Assume $k|n$, show $D_{2n}/\langle r_n^k \rangle \cong D_{2k}$

Question

Definition of Dihedral Group: $D_{2n}=\langle r,s|r^n=s^2=1, sr=r^{-1}s \rangle $

I need to show that $D_{2n}/\langle r_n^k \rangle \cong D_{2k}$, assuming $k|n$.

I have already proven that $\langle r_n^k \rangle \trianglelefteq D_{2n}$ so we know that $D_{2n}/\langle r_n^k \rangle$ is a quotient group. Also I know that $|\langle r_n^k \rangle| = \frac{n}{k}$, so by Lagrange's Thm

$$|D_{2n}/\langle r_n^k \rangle| = \frac{|D_{2n}|}{|\langle r_n^k \rangle|}= \frac{2n}{\frac{n}{k}}=2k=|D_{2k}|$$

So everything looks good, but I am just not quite understanding how I show that these two groups are isomorphic. I feel there is one step missing, or I need to use one of the isomorphism Theorems maybe?

Answer 1

Here is a rigorous argument, using the very definition of the dihedral groups via ther group presentations and the universal property of free groups and factor groups.

Let $G = ⟨R, S⟩$ be the free group generated by two elements, $R, S$. Let $n, k ∈ ℕ$ with $k \mid n$.

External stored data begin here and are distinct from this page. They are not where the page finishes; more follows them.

Formula & Space group & System & Functional & Remark & Result \\
\hline
La2AlCr2N5 & P-1 & - & r²SCAN & - & ΔE$_f$ -1.16 eV per atom \\
Ti$_2$V$_{10}$Ga$_3$Sb & Pmmm, No. 47 & - & r²SCAN & - & ΔE$_f$ -0.26 eV per atom \\
Be$_3$WMo$_2$N$_6$ & Cm, No. 8 & - & r²SCAN & - & theoretical band gap 1.17 eV \\
K$_2$TeSe$_3$ & P2$_1$/c, No. 14 & - & r2SCAN+rVV10 & - & volume 34.6 Å³ per atom \\
ZnGaAsS & R3m, No. 160 & - & HSE06 & - & theoretical minimum direct band gap 1.84 eV; crystallographic density D$_x$ 4.66 g cm⁻³; signed distance to the hull of all other phases (positive above) 39 meV per atom \\
Th2SnO2 & I4/mmm & - & r²SCAN & - & volume 20.8 Å³ per atom \\
NiSbO(PO$_4$) & P2$_1$/c, No. 14 & - & r2SCAN+U+rVV10 & - & ΔE$_f$ -1.90 eV per atom \\
LiAg$_2$VO$_4$ & P2/c, No. 13 & - & r²SCAN & - & volume 13.6 Å³ per atom \\
Mo$_5$O$_{12}$ & Pbcn, No. 60 & - & r2SCAN+U & - & net magnetization 0.00 μB/atom \\
Ti$_4$GaB$_7$ & Cmcm, No. 63 & (010) surface & r²SCAN & - & work function Φ 3.68 eV \\
InGaS$_3$ & Pnnm, No. 58 & - & the Wannier-Mott model (on r2SCAN's masses and permittivity) & by the Wannier-Mott model & theoretical excitonic binding energy entering the optical bandgap 0.08 eV \\
Ag$_2$S$_2$O$_5$ & P2$_1$/m, No. 11 & - & r2SCAN+rVV10 & - & volume 14.2 Å³ per atom \\
ZnSnO & P3m1, No. 156 & - & r2SCAN+rVV10 & - & net magnetization 0.00 μB/atom \\
Zr$_3$TiOs$_3$Si$_2$ & P-62m, No. 189 & - & r²SCAN & - & volume 16.6 Å³ per atom \\
Bi$_7$CoAl$_4$O$_{18}$ & P1, No. 1 & - & r2SCAN+rVV10 & - & ΔE$_f$ -1.95 eV per atom \\
CaMn$_4$Al$_6$Si$_2$ & Immm, No. 71 & - & r²SCAN & - & volume 15.0 Å³ per atom \\
YTh$_2$O$_2$Se$_3$ & I4/mmm, No. 139 & - & r²SCAN & - & volume 21.9 Å³ per atom \\
Fe3GaGe2 & P6/mmm & - & r²SCAN & - & net magnetization 0.00 μB/atom \\
Hf$_3$TiN$_5$ & Cmcm, No. 63 & - & r²SCAN & - & crystallographic density D$_x$ 10.43 g cm⁻³; signed distance to the hull of all other phases (positive above) 133 meV per atom; cohesive energy per atom 7.06 eV per atom; density of states at the Fermi level 0.17 per eV per atom \\
Nb$_4$GaC$_3$ & P6$_3$/mmc, No. 194 & (10-12) surface & r²SCAN & - & surface energy σ 2.41 J/m^2 \\
SrTi3O4 & Ccc2 & - & r2SCAN+U & - & site magnetic moment (max.) 0.87 μ_B; spontaneous magnetization 0.00 T; FM stabilisation energy against the most favourable competing order -63 meV per magnetic atom \\
CoPd5Pb2Bi2Se4 & C2 & - & PBEsol & - & modulus of rigidity (G) 13 GPa; Young's modulus 36 GPa \\
CoRh$_3$Bi$_8$ & P1, No. 1 & - & r2SCAN+rVV10 & - & crystallographic density D$_x$ 11.79 g cm⁻³; signed distance to the hull of all other phases (positive above) 52 meV per atom; cohesive energy per atom 3.69 eV per atom; density of states at the Fermi level 0.20 per eV per atom \\
FeNiAs & P4/nmm, No. 129 & - & PBEsol & the magnetic order is undecided & site magnetic moment (max.) 1.40 μ_B; spontaneous magnetization 0.00 T; modulus of the electron spin polarization P(E$_F$) 0.00 %; FM stabilisation energy against the most favourable competing order -1 meV per magnetic atom \\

Let $N_i = (R^i, S^2, SRSR) ⊆ G$ be the generated normal subgroup for $i = k, n$. Now we have $N_k ⊇ N_n$ and $N_k/N_n = (r^k)$ in $D_{2n}$. So in short, by the third isomorphism theorem, we have $$\frac {D_{2n}} {(r^k)} = \frac {G/N_n} {N_k/N_n} \cong \frac G {N_k} = D_{2k}.$$

That’s it. Here is an elaboration:

Let $H$ be any group with $r, s ∈ H$. Then we have an equivalence of equations: $$r^k = s^2 = srsr = 1 \iff r^n = s^2 = srsr = 1~\text{and}~ r^k = 1.$$ Also, the left side still implies the right side when we leave out “$r^k = 1$”. We can use this to proceed as follows: Again let $N_k$ and $N_n$ be the normal subgroups from above and let $$ψ \colon G → D_{2k},~R ↦ r,~S ↦ s.$$ Then – by definition – $ψ$ is surjective with $\ker ψ = N_k$. But $N_k ⊇ N_n$, so the map $ψ$ factorizes via $$\overline ψ\colon D_{2n} = G/N_n → D_{2k}.$$ Because the projection $G → G/N_n$ is surjective, the kernel of $\overline ψ$ is exactly the image of $N_k$ under the projection, hence $$\ker \overline ψ = N_k/N_n = (r^k).$$ Hence, by the first isomorphism theorem, $D_{2k} \cong D_{2n}/(r^k)$.

It may be worth noting that this recipe is making rigorous the argument “The defining equations are equivalent, so the groups must be isomorphic”, so in future you may use this line of thinking.